It really depends on your work environment.
If you have access to Cisco gear at work, it's a luxury.
If you don't, you really need a physical lab. There's no end to the weird issues and problems that I ran into with even nice simulators.
Of course, the above advice is considering that you're intending to go beyond the CCNA and/or get specialized certs. If you're just getting your CCNA and not going further into certification you could probably get by with simulators.
Note: When you do take the CCNA, take the combined test, not the CCENT and separate second test.
I got the CCNA just using GNS3, so I can confirm this is sufficient. You can add switch modules to routers which is enough to get the CCNA job done for practice.
Beyond that you should at least get switches, since GNS3 doesn't emulate Cisco Switches well. Personally I got switches and routers...then I got a job where 99% of our equipment is Juniper, so there you go.
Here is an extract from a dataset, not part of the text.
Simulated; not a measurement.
{"formula": "Ba3Sr3As2P4", "space_group": "P-62m", "property": "band gap", "method": {"name": "HSE06, without phonons or spin–orbit coupling, but for the values that name the coupling", "program": "dft", "known_error": "In our tests on 150 semiconductors to which it gave 1 to 4 eV, HSE06 missed the measured gap by 0.3 eV on average, and was up to about 1 eV too narrow in ionic ones."}, "values": {"band_gap_eV": 1.14, "gap_type": "indirect", "valence_top_at": "Γ", "conduction_bottom_at": "A", "least_direct_gap_eV": 1.38, "least_direct_gap_at": "A", "band_gap_with_spin_orbit_eV": 1.1}, "structure": {"cell": {"a": 8.29, "c": 6.335}, "sites": [["Ba", "3f", 0.368, 0, 0], ["Sr", "3g", 0.6878, 0, 0.5], ["As", "2e", 0, 0, 0.1983], ["P", "4h", "1/3", "2/3", 0.3199]], "relaxed_in": "r²SCAN+rVV10", "starting_structure": "a calculated one from the Open Quantum Materials Database"}, "ground_state": {"method": "r²SCAN+rVV10", "program": "dft", "energy_above_hull_meV_per_atom": 11, "band_gap_eV": 0.74, "magnetic_order": "none"}, "notes_on_the_results": {"notes": ["The gap with spin–orbit coupling is HSE06's, less the 0.04 eV that the coupling takes from the gap in r²SCAN on this structure."]}, "run_times": {"this_property": ["HSE06 single point with band energies (12 atoms, 80 k-points, bands at 4 k-points): 38 s on 16 vCPUs (AMD EPYC).", "r²SCAN single point, 2 runs (12 atoms): 10 s (36 k-points) and 16 s (150 k-points) on 4 vCPUs (AMD EPYC).", "r²SCAN single point with band energies (12 atoms, 80 k-points, bands at 64 k-points): 14 s on 16 vCPUs (AMD EPYC).", "r²SCAN single point with band energies, 2 runs (12 atoms, 80 k-points): 19 s (bands at 12 k-points) and 19 s (bands at 6 k-points) on 4 vCPUs (AMD EPYC).", "r²SCAN+SOC single point with band energies (12 atoms, 80 k-points, with a search for the band edges over many further k-points): 39 s on 16 vCPUs (AMD EPYC).", "Together these used 29 vCPU-minutes.", "Of these, the runs added for a study of the band edges with spin–orbit coupling (methods run: r²SCAN, r²SCAN+SOC) used 18 vCPU-minutes.", "A calculation may also rest on runs that weren't added for it."]}}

One note, however, having Cisco Equipment at work is helpful for learning basic commands, but isn't helpful for studying unless you have equipment that you can reconfigure however you want.
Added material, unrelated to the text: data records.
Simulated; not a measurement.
{"formula": "NdTe2", "space_group": "P4/nmm", "property": "the gap and the moments in HISS, a hybrid with two range separations", "method": {"name": "a middle-range hybrid, starting from the crystal as relaxed in r²SCAN+rVV10", "program": "dft", "run_in": "HISS", "in_general": "HISS has exact exchange only at middle range (Lucero et al., 2012). Spin–orbit coupling and zero-point motion are left out. Allowing for those, in our tests it usually beat HSE06 in main-group semiconductors above 1.5 eV (tetrahedral ones mostly within 0.3), copper and silver halides, and wide-gap ionic crystals, though there it stays too narrow. Narrower gaps were too wide, and transition-metal oxides' by up to 3 eV. The DFT code gives the levels and the moments, and our own scripts find the band edges among them.", "caveats": ["The 4f electrons of Nd are held in the core, so these bands lack their levels, some of which may really lie inside a gap.", "The authors of HISS fitted its three parameters partly to the band gaps of a small set of solids, and this crystal may have been among them.", "Our PAW files hold the 4f electrons of Nd in the core, as those of a trivalent ion, so its 4f moments and levels are left out unless a method treats that shell by name."]}, "notes": ["The DFT code calculated the crystal as relaxed in r²SCAN+rVV10, with no atom moved, in HISS, which has exact exchange only at middle range, on PBE: at most 36%, where two electrons are 0.8 Å apart, and none where they meet or are far apart.", "The ground state has no moments and none were allowed here, so a gap that needs them would be missed.", "The 4f electrons of Nd are held in the core, so these bands lack their levels, some of which may really lie inside a gap."], "values": {"band_gap_by_HISS_in_eV": 0, "excess_of_the_least_direct_gap_over_the_band_gap_by_HISS_in_eV": null}, "structure": {"origin_choice": 2, "cell": {"a": 4.498, "c": 9.087}, "sites": [["Nd", "2c", 0.25, 0.25, 0.2711], ["Te", "2a", 0.75, 0.25, 0], ["Te", "2c", 0.25, 0.25, 0.6305]], "relaxed_in": "r²SCAN+rVV10", "starting_structure": "a calculated one from the Materials Project"}, "notes_on_the_results": {"notes": ["Band gap (HISS): none.", "Band gap (r²SCAN+rVV10): none, so it is a metal. The density of states at the Fermi level, averaged over about 0.1 eV, is 0.18 per eV per atom."]}, "run_times": {"this_calculation": ["HISS single point with band energies (6 atoms, 72 k-points, bands at 5 k-points): 51 s on 16 vCPUs (AMD EPYC)."]}}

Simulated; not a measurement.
{"formula": "MgGeWO6", "space_group": "P-31c", "property": "orbital make-up of the electronic states", "method": {"name": "r²SCAN, with Löwdin's projections of the states", "program": "our DFT code", "known_error": "In our tests on 61 crystals, our DFT code and VASP agreed within 0.05 eV on a centre and 1 point on a share nine times in ten, but another choice of orbitals often changes a share by 10 to 60% of itself, and typically moves a centre by 0.1 eV, or by 0.3 for an early metal's d and 0.7 for a metal's p."}, "notes": ["Our DFT code projects the states on free atoms' orbitals, made orthogonal by Löwdin's method, and our own script averages over energy, so counts and shares are approximate.", "A shell's centre is the mean energy of the middle 80% of its filled states, over all its element's atoms, and its marks are the means around their 10% and 90% points. Its count includes its share of the bonds, so a formally empty shell has one too.", "What a shell has below the lowest energy that is counted, as in the 2s bands of N, O and F, is left out, so its count can be short.", "Energies are from the valence-band top, and states are counted down to −12 eV, or −17 for Ge 4s. A shell may have gaps between its marks, so its centre is a mean and needn't be a level. Weight in a distant band can pull a mark far out, and the centre too.", "The shares of the highest filled and the lowest empty state are means over any states that are degenerate with them. Those within 0.3 eV can differ, since a flatter band nearby can outweigh that state.", "The rest of the states lies in shells that aren't named, such as most elements' outer s, or in no orbital, as between the atoms. Most metals' empty p shells aren't projected on, so their neighbours' counts and shares take in part of that weight.", "These states are calculated without spin–orbit coupling, which would split W 5d.", "The remaining notes are on the crystal's structure and ground state.", "The gap in r²SCAN is typically 20 to 30% too narrow, by our tests."], "values": {"filled_shells": {"Ge 4s": {"electrons_per_atom": 0.5, "centre_eV": -7.17, "lower_mark_eV": -7.6, "upper_mark_eV": -3.6}, "Ge 4p": {"electrons_per_atom": 0.9, "centre_eV": -4.57, "lower_mark_eV": -5.6, "upper_mark_eV": -2.1}, "W 5d": {"electrons_per_atom": 3.0, "centre_eV": -4.17, "lower_mark_eV": -6.0, "upper_mark_eV": -1.7}, "O 2p": {"electrons_per_atom": 5.0, "centre_eV": -2.39, "lower_mark_eV": -5.4, "upper_mark_eV": -0.5}}, "shares_within_0.3_eV_of_the_valence_band_top_percent": {"O 2p": 97, "W 5d": 1, "the rest": 1}, "shares_within_0.3_eV_of_the_conduction_band_bottom_percent": {"W 5d": 60, "O 2p": 21, "Ge 4s": 11, "the rest": 8}, "shares_of_the_highest_filled_state_percent": {"O 2p": 99, "the rest": 1}, "shares_of_the_lowest_empty_state_percent": {"W 5d": 60, "O 2p": 17, "Ge 4s": 13, "the rest": 9}}, "structure": {"cell": {"a": 4.969, "c": 9.044}, "sites": [["Mg", "2b", 0, 0, 0], ["Ge", "2c", "1/3", "2/3", 0.25], ["W", "2d", "2/3", "1/3", 0.25], ["O", "12i", 0.0044, 0.3596, 0.1355]], "relaxed_in": "r²SCAN", "starting_structure": "a calculated one from the Alexandria database"}, "ground_state": {"method": "r²SCAN", "program": "our DFT code", "energy_above_hull_meV_per_atom": 127, "magnetic_order": "none"}, "run_times": {"this_property": ["Our DFT code, r²SCAN single point with density of states (18 atoms, 108 k-points, 1,014-point k-mesh for the density of states): 12 s on 16 vCPUs (AMD EPYC)."]}}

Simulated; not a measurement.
{"formula": "Ni2ZnGe", "space_group": "Fm-3m", "property": "surface energy and work function", "of": {"face": "(1 1 1)", "termination": "half a plane of Zn, with Ni at 0.83 Å beneath it as cut"}, "method": {"name": "r²SCAN on a slab", "program": "dft", "known_error": "In our r²SCAN tests, work functions were 0.2 eV too low on average and up to 0.7 (37 faces of 16 crystals), and five elements' mean surface energies within 21% of measurement; compounds' are untested."}, "notes": ["The slab has no spin, so any moment that Ni would take up at the face is left out.", "The surface stress is rough: in our test on one face of a metal, it went from 0.8 to 1.9 N/m with the mesh and the thickness.", "The cut leaves half of one plane on each side, and a face that ends in a whole plane can have very different values.", "The cut breaks 28.1 Ni–Zn (2.48 Å), 21.1 Ni–Ni (2.87 Å), 21.1 Zn–Ge (2.87 Å) and 14.0 Ni–Ge (2.48 Å) bonds per nm², for the two new faces together.", "The slab is bare and stoichiometric. A learned potential (PET-OMat) chose its cut and starting positions, from which r²SCAN relaxed it. A reconstruction may have been missed, and no other thickness was tried."], "structure": {"cell": {"a": 5.736}, "sites": [["Ni", "8c", 0.25, 0.25, 0.25], ["Zn", "4a", 0, 0, 0], ["Ge", "4b", 0.5, 0.5, 0.5]], "relaxed_in": "r²SCAN", "starting_structure": "a calculated one from the Materials Project", "slab": {"atoms": 40, "thickness_A": 16.6, "surface_cell": {"a": 4.06, "b": 7.03, "gamma": 90.0}}}, "values": {"surface_energy_J_per_m2": 1.51, "work_function_eV": 4.36, "tensile_surface_stress_averaged_over_directions_N_per_m": 2.1, "outer_atoms_move_out_from_slab_middle_A": {"Zn": -0.13}}, "ground_state": {"method": "r²SCAN", "program": "dft", "energy_above_hull_meV_per_atom": 49, "magnetic_order": "none"}, "notes_on_the_results": {"notes": ["Another cut of this face gives 1.45 J/m², as the mean of its two sides.", "Another cut of this face gives 1.4 J/m², as the mean of its two sides."]}, "run_times": {"this_property": ["The learned potential PET-OMat, first guess at the structure, which DFT may not use (4 atoms): 9 s on 4 vCPUs (AMD EPYC).", "The learned potential PET-OMat, screening and relaxations of candidate slabs, 3 runs (at most 112 atoms): from 29 s (1 face) to 78 s (7 faces) on 16 vCPUs, summing to 2.4 min.", "r²SCAN relaxation in a fixed cell (28 atoms, 63 k-points, cell with vacuum, 4 steps): 88 s on 4 vCPUs (Intel Xeon Platinum 8488C).", "r²SCAN single point (28 atoms, 140 k-points, cell with vacuum): 72 s on 16 vCPUs (AMD EPYC).", "r²SCAN single point (4 atoms, 4,480 k-points): 41 s on 4 vCPUs (Intel Xeon 6975P-C).", "r²SCAN relaxation in a fixed cell, 6 runs (cell with vacuum): from 18 s (20 atoms, 81 k-points, 5 steps) to 88 s (40 atoms, 54 k-points, 4 steps) on 16 vCPUs (AMD EPYC), summing to 4.6 min.", "r²SCAN single point, 7 runs: from 21 s (20 atoms, 196 k-points, cell with vacuum) to 1.9 min (40 atoms, 112 k-points, cell with vacuum) on 16 vCPUs (AMD EPYC), summing to 6.3 min.", "r²SCAN single point, 3 runs: from 38 s (4 atoms, 3,920 k-points) to 63 s (8 atoms, 2,300 k-points) on 4 vCPUs (AMD EPYC), summing to 2.3 min.", "Together these used 4.2 vCPU-hours.", "These runs were for 7 cuts of its faces together."]}}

Regarding lab kits, if you want to go all physical devices, then you'll need 3 routers. Make sure they have IOS 12+. You need 3 for properly practicing NAT and Routing Protocols, though GNS3 is arguably better since you can setup more complicated networks. A lot of people say you just need 2 switches, but I really think 3 is helpful for messing around with STP. However, not all routers and switches can do everything needed. If you plan on getting a CCNP, then you might as well spend a little extra and make sure you are getting routers and switches that can cover everything in there.